Though this threat isn’t expected to materialize until near/after sunset, soundings show that at least weak CAPE will remain in place.
In addition to CAPE, shear will be adequate to organize storms. A linear mode is favored, though supercells ahead of the line remain a possibility. Additionally, a tornado or two can’t be ruled out, especially where shear is most favorable – Eastern/Southeastern Texas, to be specific.
The severe threat, though likely somewhat weakened as time goes on, will continue eastward in the overnight hours, impacting Arkansas and Louisiana before dawn.
As this is an overnight threat, be sure to have multiple ways to receive warnings including at least one that is sure to wake you. Have a plan to take shelter ready to go in the event that you need to use it.
After sunrise tomorrow, the surface low associated with the shortwave trough will begin to deepen some and move northeast. Low-level flow will increase in response, setting the stage for Tuesday’s severe weather risk.
Cloud cover preceding the front/timing of the event may limit daytime heating. However, the low-level flow is expected to be strong enough to bring in adequate moisture to fuel a severe threat.
Timing will be important here. If the front moves quickly and the line rolls through in the morning/near mid-day, there’s a chance that western Mississippi/western Tennessee won’t experience much of a severe threat at all. However, if it slows and comes through after midday, the threat may be a bit more potent.
If scenario one were to play out, the main threat would be more focused along the AL/MS border and into SW/south-central TN.
If scenario two plays out, the most potent severe weather would likely be found in Mississippi and far SW Tennessee tomorrow.
As I said, timing (and how quickly moisture flows northward) is very important for tomorrow as far as determining where the greatest risk lies.
As with today’s threat, shear will be adequate to organize storms.
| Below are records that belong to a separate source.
Relaxed structures from a DFT study of the Si vacancy on Lu/Si-terminated CrB-type LuSi(001)

They can include metastable forms and reference structures, such as a clean host or a free molecule. Learned potentials proposed many of the starting structures, and made any amorphous part.

A slab (Lu30Si29), relaxed in r2SCAN with the first 20 atoms held:
59
Lattice="10.3378 5.1158 0 0 10.2317 0 0 0 24" pbc="T T F"
Lu 2.068 3.679 6.5
Lu 6.203 3.679 6.5
Si 0 5.921 6.5
Si 4.135 5.921 6.5
Si 8.27 5.921 6.5
Lu 0 8.795 6.5
Lu 4.135 8.795 6.5
Lu 8.27 8.795 6.5
Si 2.068 11.037 6.5
Si 6.203 11.037 6.5
Lu 0 1.436 8.374
Si 0 4.311 8.374
Si 4.135 4.311 8.374
Si 8.27 4.311 8.374
Lu 2.068 6.552 8.374
Lu 6.203 6.552 8.374
Si 2.068 9.427 8.374
Si 6.203 9.427 8.374
Lu 4.135 11.668 8.374
Lu 8.27 11.668 8.374
Lu 2.074 3.68 10.316
Lu 6.196 3.68 10.316
Si 0.008 5.92 10.301
Si 4.135 5.934 10.3
Si 8.263 5.92 10.301
Lu 0.001 8.79 10.294
Lu 4.135 8.8 10.299
Lu 8.269 8.79 10.294
Si 2.069 11.028 10.307
Si 6.201 11.028 10.307
Lu 0.004 1.445 12.178
Si 4.135 4.318 12.195
Si 8.272 4.316 12.154
Lu 2.09 6.562 12.203
Lu 6.18 6.562 12.203
Si 2.058 9.427 12.172
Si 6.212 9.427 12.172
Si 10.336 9.431 12.154
Lu 4.135 11.672 12.204
Lu 8.266 11.677 12.177
Lu 2.041 3.706 14.055
Lu 6.23 3.706 14.055
Si 8.28 5.912 14.063
Lu 4.135 8.801 14.098
Lu 8.302 8.824 14.092
Si 2.062 11.026 14.077
Si 6.208 11.025 14.077
Si 10.327 11.028 14.063
Lu 10.306 13.94 14.092
Si 4.135 5.829 14.238
Lu 1.975 6.677 15.835
Lu 6.295 6.678 15.836
Lu 10.32 6.562 15.915
Lu 4.135 11.479 15.941
Lu 8.287 11.678 15.915
Si 0.085 4.514 16.044
Si 8.185 4.514 16.044
Si 2.022 9.618 16.029
Si 6.248 9.618 16.03

A slab (Lu30Si29), relaxed in r2SCAN with the first 20 atoms held:
59
Lattice="10.3378 5.1158 0 0 10.2317 0 0 0 24" pbc="T T F"
Lu 2.068 3.679 6.5
Lu 6.203 3.679 6.5
Si 0 5.921 6.5
Si 4.135 5.921 6.5
Si 8.27 5.921 6.5
Lu 0 8.795 6.5
Lu 4.135 8.795 6.5
Lu 8.27 8.795 6.5
Si 2.068 11.037 6.5
Si 6.203 11.037 6.5
Lu 0 1.436 8.374
Si 0 4.311 8.374
Si 4.135 4.311 8.374
Si 8.27 4.311 8.374
Lu 2.068 6.552 8.374
Lu 6.203 6.552 8.374
Si 2.068 9.427 8.374
Si 6.203 9.427 8.374
Lu 4.135 11.668 8.374
Lu 8.27 11.668 8.374
Lu 2.067 3.682 10.312
Lu 6.203 3.671 10.313
Si 0 5.919 10.305
Si 4.138 5.939 10.29
Si 8.268 5.939 10.29
Lu 0.001 8.798 10.312
Lu 4.129 8.79 10.277
Lu 8.276 8.79 10.277
Si 2.068 11.035 10.305
Si 6.203 11.02 10.307
Si 4.123 4.307 12.183
Si 8.283 4.307 12.183
Lu 6.203 6.523 12.187
Lu 2.071 6.568 12.2
Lu 10.334 6.568 12.2
Si 2.077 9.441 12.17
Si 6.203 9.388 12.159
Si 10.328 9.442 12.17
Lu 4.143 11.656 12.187
Lu 8.263 11.656 12.187
Lu 6.203 3.614 14.03
Lu 2.053 3.716 14.049
Si 6.203 10.879 14.037
Lu 0.014 8.832 14.051
Lu 4.112 8.765 14.1
Lu 8.293 8.765 14.1
Si 2.124 11.046 14.108
Si 10.282 11.046 14.108
Si 4.097 5.86 14.152
Si 8.308 5.862 14.152
Lu 0.086 1.571 15.84
Lu 1.983 6.687 15.84
Lu 6.203 6.251 15.958
Si 6.202 9.369 15.978
Si 0.097 4.519 16.059
Si 1.972 9.636 16.06
Lu 4.309 11.512 16.092
Lu 8.098 11.508 16.095
Si 6.21 3.409 16.727

A slab (Lu30Si29), relaxed in r2SCAN with the first 20 atoms held:
59
Lattice="10.3378 5.1158 0 0 10.2317 0 0 0 24" pbc="T T F"
Lu 2.068 3.679 6.5
Lu 6.203 3.679 6.5
Si 0 5.921 6.5
Si 4.135 5.921 6.5
Si 8.27 5.921 6.5
Lu 0 8.795 6.5
Lu 4.135 8.795 6.5
Lu 8.27 8.795 6.5
Si 2.068 11.037 6.5
Si 6.203 11.037 6.5
Lu 0 1.436 8.374
Si 0 4.311 8.374
Si 4.135 4.311 8.374
Si 8.27 4.311 8.374
Lu 2.068 6.552 8.374
Lu 6.203 6.552 8.374
Si 2.068 9.427 8.374
Si 6.203 9.427 8.374
Lu 4.135 11.668 8.374
Lu 8.27 11.668 8.374
Lu 2.077 3.67 10.307
Lu 6.199 3.685 10.306
Si 0.002 5.918 10.296
Si 4.133 5.936 10.301
Si 8.267 5.919 10.309
Lu 4.135 8.802 10.307
Lu 8.274 8.79 10.305
Si 2.078 11.028 10.305
Si 6.205 11.048 10.296
Lu 10.328 13.907 10.299
Si 0.015 4.316 12.15
Lu 0.006 1.443 12.205
Si 4.131 4.308 12.202
Si 8.261 4.327 12.172
Lu 2.076 6.555 12.186
Lu 6.182 6.565 12.207
Si 2.034 9.431 12.154
Si 6.229 9.435 12.172
Lu 4.16 11.658 12.234
Lu 8.256 11.684 12.193
Lu 4.096 8.772 13.968
Lu 8.333 8.836 14.031
Lu 2.028 3.685 14.081
Lu 6.223 3.697 14.097
Si 4.111 5.785 14.132
Si 0.012 5.925 14.064
Si 8.238 5.947 14.087
Si 2.097 11.015 14.131
Lu 10.302 13.947 14.09
Si 6.248 10.957 14.17
Lu 6.111 6.714 15.848
Lu 8.353 11.814 15.848
Lu 2.052 6.635 15.896
Lu 10.306 6.576 15.928
Si 10.322 9.627 16.044
Lu 4.202 11.297 15.997
Si 8.142 4.587 16.069
Si 1.942 9.526 16.076
Si 4.022 8.572 16.806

A linear mode is favored but, due to the favorable shear, a few tornadoes embedded in the line are possible.
Now that we’re sliding into second severe season, be ready for any severe weather you may see. Have a plan in place both for the daytime and for the nighttime. Make sure those weather radios are ready to go and that Wireless Emergency Alerts are enabled on your phones.
Monitor the forecast locally for any changes for your area. Always assume that if the information you’re working off of is more than 3 to 4 hours old, it is outdated and you need to seek updates.